**Task requirements**
Please give back word for word the lines below, from the first one through the one with "W2Ru7Pt (P3m1); PBEsol+SOC;".

**Task inputs**
BEGIN

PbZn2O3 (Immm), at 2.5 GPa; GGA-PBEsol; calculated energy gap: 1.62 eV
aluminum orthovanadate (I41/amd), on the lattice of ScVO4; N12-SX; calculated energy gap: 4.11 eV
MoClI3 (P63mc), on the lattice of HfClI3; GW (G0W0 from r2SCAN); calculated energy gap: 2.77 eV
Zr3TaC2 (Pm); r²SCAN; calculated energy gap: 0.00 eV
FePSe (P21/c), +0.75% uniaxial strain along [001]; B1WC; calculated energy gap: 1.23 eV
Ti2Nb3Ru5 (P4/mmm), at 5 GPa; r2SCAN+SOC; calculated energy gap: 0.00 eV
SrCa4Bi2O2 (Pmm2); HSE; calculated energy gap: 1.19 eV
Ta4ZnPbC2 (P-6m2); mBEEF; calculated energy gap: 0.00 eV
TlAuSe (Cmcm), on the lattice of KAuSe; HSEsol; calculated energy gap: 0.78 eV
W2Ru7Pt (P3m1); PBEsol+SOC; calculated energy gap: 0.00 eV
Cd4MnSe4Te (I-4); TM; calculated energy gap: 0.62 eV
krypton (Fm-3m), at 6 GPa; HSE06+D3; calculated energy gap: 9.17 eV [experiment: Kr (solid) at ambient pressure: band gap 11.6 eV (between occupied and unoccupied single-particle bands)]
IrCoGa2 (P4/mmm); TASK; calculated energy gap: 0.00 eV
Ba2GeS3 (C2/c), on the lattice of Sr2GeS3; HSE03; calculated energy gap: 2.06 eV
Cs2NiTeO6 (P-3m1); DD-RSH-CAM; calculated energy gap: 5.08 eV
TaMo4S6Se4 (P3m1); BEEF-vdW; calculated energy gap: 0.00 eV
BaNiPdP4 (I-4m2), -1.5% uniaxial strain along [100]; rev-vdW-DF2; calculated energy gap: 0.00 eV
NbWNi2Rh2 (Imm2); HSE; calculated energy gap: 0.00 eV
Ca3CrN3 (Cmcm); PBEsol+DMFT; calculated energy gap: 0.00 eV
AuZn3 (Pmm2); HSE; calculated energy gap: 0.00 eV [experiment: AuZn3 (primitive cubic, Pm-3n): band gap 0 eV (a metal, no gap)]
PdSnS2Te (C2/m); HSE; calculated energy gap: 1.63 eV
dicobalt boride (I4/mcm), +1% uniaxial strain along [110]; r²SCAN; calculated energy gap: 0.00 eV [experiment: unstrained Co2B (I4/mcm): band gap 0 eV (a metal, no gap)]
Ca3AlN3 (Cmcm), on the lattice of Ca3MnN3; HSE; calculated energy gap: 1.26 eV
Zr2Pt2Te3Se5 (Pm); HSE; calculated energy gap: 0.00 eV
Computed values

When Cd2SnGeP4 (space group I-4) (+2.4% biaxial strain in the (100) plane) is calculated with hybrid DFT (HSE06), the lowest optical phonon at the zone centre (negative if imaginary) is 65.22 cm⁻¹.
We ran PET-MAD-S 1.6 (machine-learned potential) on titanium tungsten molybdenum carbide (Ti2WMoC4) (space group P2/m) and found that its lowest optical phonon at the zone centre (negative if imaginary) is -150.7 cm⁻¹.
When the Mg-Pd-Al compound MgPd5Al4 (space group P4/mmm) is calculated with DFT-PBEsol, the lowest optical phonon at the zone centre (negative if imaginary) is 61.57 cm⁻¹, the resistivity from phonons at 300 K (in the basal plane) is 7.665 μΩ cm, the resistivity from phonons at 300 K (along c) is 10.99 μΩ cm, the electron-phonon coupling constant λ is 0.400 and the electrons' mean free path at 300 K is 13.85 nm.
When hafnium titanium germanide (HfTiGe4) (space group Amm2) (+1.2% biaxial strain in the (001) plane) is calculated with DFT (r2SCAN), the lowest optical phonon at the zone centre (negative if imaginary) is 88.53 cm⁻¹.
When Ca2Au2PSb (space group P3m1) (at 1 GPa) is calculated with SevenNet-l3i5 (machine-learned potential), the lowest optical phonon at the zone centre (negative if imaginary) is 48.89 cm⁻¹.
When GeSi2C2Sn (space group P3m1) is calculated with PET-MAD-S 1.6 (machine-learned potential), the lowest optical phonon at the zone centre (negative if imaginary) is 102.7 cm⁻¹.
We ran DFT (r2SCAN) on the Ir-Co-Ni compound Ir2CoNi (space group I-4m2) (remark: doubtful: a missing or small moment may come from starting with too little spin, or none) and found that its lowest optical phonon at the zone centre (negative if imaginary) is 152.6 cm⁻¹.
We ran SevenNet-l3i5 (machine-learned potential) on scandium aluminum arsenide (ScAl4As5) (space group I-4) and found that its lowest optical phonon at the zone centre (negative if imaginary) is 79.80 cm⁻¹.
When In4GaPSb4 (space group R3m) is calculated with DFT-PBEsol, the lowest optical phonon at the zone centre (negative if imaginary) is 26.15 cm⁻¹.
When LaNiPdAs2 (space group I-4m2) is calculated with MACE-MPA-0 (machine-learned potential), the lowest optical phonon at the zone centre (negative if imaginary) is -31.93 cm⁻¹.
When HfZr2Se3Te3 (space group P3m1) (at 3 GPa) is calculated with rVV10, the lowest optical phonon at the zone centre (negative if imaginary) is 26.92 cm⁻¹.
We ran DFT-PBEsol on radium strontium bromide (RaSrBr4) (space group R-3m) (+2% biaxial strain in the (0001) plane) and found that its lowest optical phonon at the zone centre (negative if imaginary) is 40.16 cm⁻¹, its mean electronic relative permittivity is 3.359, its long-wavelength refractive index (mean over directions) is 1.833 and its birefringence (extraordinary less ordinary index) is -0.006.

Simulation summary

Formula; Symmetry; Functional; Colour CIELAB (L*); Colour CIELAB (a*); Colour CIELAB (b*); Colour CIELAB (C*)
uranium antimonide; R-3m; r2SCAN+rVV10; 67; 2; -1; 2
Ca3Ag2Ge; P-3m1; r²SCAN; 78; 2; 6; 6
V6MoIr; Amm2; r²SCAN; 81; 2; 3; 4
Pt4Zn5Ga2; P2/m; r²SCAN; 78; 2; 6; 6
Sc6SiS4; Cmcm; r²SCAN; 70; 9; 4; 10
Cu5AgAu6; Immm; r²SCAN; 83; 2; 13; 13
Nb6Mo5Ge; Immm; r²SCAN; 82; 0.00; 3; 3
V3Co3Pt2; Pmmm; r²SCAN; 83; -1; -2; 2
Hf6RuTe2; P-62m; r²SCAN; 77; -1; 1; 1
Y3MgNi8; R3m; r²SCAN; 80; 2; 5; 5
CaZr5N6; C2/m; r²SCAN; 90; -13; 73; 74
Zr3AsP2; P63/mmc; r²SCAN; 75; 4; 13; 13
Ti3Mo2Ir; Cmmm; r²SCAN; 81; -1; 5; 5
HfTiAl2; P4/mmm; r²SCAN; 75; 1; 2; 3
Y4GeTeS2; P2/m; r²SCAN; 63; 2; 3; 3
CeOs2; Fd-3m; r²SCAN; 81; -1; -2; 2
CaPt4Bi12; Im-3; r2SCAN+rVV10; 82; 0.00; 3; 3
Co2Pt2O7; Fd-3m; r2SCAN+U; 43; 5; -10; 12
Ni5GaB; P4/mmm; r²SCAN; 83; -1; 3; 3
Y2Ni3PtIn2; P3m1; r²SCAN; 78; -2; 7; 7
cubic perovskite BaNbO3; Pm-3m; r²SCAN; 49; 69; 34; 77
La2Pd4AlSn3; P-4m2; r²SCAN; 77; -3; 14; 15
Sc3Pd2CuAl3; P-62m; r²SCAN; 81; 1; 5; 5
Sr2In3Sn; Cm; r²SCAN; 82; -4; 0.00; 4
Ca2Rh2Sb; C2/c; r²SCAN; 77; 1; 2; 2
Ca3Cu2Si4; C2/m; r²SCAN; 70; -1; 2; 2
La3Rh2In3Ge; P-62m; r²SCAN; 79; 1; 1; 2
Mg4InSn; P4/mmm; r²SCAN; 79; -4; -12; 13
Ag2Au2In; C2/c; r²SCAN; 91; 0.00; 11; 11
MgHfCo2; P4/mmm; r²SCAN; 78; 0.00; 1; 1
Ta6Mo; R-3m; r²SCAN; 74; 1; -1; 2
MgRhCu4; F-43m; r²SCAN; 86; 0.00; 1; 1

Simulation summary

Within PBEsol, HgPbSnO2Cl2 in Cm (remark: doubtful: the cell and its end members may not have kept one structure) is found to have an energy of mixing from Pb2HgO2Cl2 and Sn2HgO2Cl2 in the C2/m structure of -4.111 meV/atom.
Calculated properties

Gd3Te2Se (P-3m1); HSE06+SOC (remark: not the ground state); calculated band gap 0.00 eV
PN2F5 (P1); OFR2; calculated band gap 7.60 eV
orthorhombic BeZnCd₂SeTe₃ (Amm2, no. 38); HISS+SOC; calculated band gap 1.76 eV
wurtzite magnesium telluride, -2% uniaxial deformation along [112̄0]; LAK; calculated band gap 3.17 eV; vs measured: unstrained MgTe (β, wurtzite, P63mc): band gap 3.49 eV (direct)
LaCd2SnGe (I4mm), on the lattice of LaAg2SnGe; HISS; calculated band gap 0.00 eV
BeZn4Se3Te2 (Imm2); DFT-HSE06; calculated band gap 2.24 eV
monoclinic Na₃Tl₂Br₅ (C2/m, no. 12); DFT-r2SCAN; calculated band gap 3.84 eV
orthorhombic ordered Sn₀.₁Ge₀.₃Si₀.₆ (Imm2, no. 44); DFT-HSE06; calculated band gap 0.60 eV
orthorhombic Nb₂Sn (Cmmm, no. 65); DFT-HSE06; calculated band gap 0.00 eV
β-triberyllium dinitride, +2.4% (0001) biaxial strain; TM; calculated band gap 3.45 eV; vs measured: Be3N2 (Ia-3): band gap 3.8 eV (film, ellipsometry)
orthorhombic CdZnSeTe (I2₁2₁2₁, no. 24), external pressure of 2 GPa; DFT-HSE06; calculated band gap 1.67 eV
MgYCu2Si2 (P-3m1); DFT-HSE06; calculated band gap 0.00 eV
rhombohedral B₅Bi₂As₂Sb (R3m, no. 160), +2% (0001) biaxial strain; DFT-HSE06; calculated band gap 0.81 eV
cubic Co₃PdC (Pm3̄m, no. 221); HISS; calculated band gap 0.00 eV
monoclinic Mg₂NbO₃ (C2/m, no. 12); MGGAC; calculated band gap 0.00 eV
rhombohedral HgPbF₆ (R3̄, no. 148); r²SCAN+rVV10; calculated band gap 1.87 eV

END

**Response area**
PbZn2O3 (Immm), at 2.5 GPa; GGA-PBEsol; calculated energy gap: 1.62 eV
aluminum orthovanadate (I41/amd), on the lattice of ScVO4; N12-SX; calculated energy gap: 4.11 eV
MoClI3 (P63mc), on the lattice of HfClI3; GW (G0W0 from r2SCAN); calculated energy gap: 2.77 eV
Zr3TaC2 (Pm); r²SCAN; calculated energy gap: 0.00 eV
FePSe (P21/c), +0.75% uniaxial strain along [001]; B1WC; calculated energy gap: 1.23 eV
Ti2Nb3Ru5 (P4/mmm), at 5 GPa; r2SCAN+SOC; calculated energy gap: 0.00 eV
SrCa4Bi2O2 (Pmm2); HSE; calculated energy gap: 1.19 eV
Ta4ZnPbC2 (P-6m2); mBEEF; calculated energy gap: 0.00 eV
TlAuSe (Cmcm), on the lattice of KAuSe; HSEsol; calculated energy gap: 0.78 eV
W2Ru7Pt (P3m1); PBEsol+SOC; calculated energy gap: 0.00 eV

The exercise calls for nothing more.